Choice Strategy: Standard plan minimizes interest. Income-driven plans help if income is low. Graduated works well if income increases predictably.

What is interest capitalization?

Interest capitalization occurs when unpaid interest is added to your loan principal, causing future interest to be calculated on a larger amount.

When capitalization occurs:

  • At the end of grace period (for loans where interest accrued)
  • When transitioning between repayment plans
  • When exiting deferment or forbearance
  • At consolidation

Impact: Makes total debt larger and increases total interest paid. Paying interest during school/grace period prevents capitalization.

Is there student loan forgiveness?

Yes, several federal student loan forgiveness programs exist:

  • Public Service Loan Forgiveness (PSLF): After 10 years in qualifying public service jobs, remaining balance is forgiven
  • Income-Driven Repayment Forgiveness: After 20-25 years of payments under income-driven plans, remaining balance is forgiven
  • Temporary Programs: Various temporary forgiveness programs have been implemented
  • Teacher Loan Forgiveness: Up to $17,500 for teachers in low-income schools

Note: Forgiven amounts may be taxable income in some cases.

How much total debt will I have at graduation?

Use the Student Loan Projection Calculator to estimate total debt.
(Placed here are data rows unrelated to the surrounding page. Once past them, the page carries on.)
First-principles data

We ran r²SCAN+D3(BJ) on a (100)-oriented SrAuSi3 surface (space group #107) (4.4 Å thick layer) (remark: doubtful: it includes the strain energy of another functional's geometry) and found that its surface energy is 0.98 J/m2. We ran PET-OMat-S (machine-learned potential) on a (110)-oriented Fe2PtPd surface (space group #47) (6.5 Å thick layer) and found that its surface energy is 1.70 J/m2. We ran SCAN on a (11-20)-oriented Sc3AlN4 surface (space group #166) (6.2 Å thick layer) (remark: doubtful: it includes the strain energy of another functional's geometry) and found that its surface energy is 2.69 J/m2. We ran MEAM (force field) on the (010) surface of MnFe3 (space group Cmmm) (3.9 Å film) and found that its surface energy is 2.14 J/m2. When a (110)-oriented B2 CoFe surface (space group #221) (5.9 Å thick layer) is calculated with DFT (LDA) (remark: doubtful: it includes the strain energy of another functional's geometry), the surface energy is 3.09 J/m2. When a (111)-oriented δ′-LiAl3 surface (20.9 Å thick layer) is calculated with PBE+D3 (remark: doubtful: it includes the strain energy of another functional's geometry), the surface energy is 1.11 J/m2. We ran DFT-PBEsol on a (001)-oriented titania surface (space group #62) (4.5 Å thick layer) and found that its surface energy is 0.80 J/m2. In the lab, TiO2 (rutile, P42/mnm) shows a mean surface energy of 2.2 J/m² (surface enthalpy). When the (100) surface of LaIrGe3 (space group I4mm) (6.6 Å film) is calculated with optB88-vdW (remark: doubtful: it includes the strain energy of another functional's geometry), the surface energy is 1.02 J/m2.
Compound & Space group & Method & Number of electrons in occupied 4d states per Rh atom & Occupied Rh 4d band center relative to the Fermi level [eV] & Number of electrons in occupied 3d states per Cu atom & Occupied Cu 3d band center relative to the Fermi level [eV] \\
\hline
Ca2RhCu & Amm2 & DFT-r2SCAN & 9.0 & -1.65 & 9.8 & -2.90 \\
First-principles data

DFT-r2SCAN gives TiN on ZnSe(110) an interface energy of 1.29 J/m².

DFT-PBEsol predicts that a Sc3Se2S(0 0 1) slab [Immm] (11.4 Å thin film) has a N(E) within ~0.2 eV of E_F of 0.503 states/eV per atom.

orthorhombic CdCu2S2SiTe2 (space group Fmm2) | DFT-HSE06 (remark: without LO-TO splitting) | highest phonon wavenumber at q = 0 (without LO–TO splitting) 460 1/cm
tetragonal CdTe2Zn (space group I-42d) | r2SCANh (remark: without LO-TO splitting) | highest phonon wavenumber at q = 0 (without LO–TO splitting) 176 1/cm
orthorhombic HgMg2Te3 (space group Imm2) | HSEsol (remark: without LO-TO splitting) | highest phonon wavenumber at q = 0 (without LO–TO splitting) 257 1/cm
rhombohedral Gd6O12Te (space group R-3) | DFT-r2SCAN (remark: without LO-TO splitting) | highest phonon wavenumber at q = 0 (without LO–TO splitting) 685 1/cm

The calculator accounts for:

  • Current loan balance already borrowed
  • Additional loans each year of remaining college
  • Interest accrual during school (for unsubsidized loans)
  • Interest accrual during grace period
  • Interest capitalization at end of grace period

Example: Borrowing $10,000/year for 2 more years with existing $20,000 balance may result in $44,000+ total debt after grace period due to interest accrual.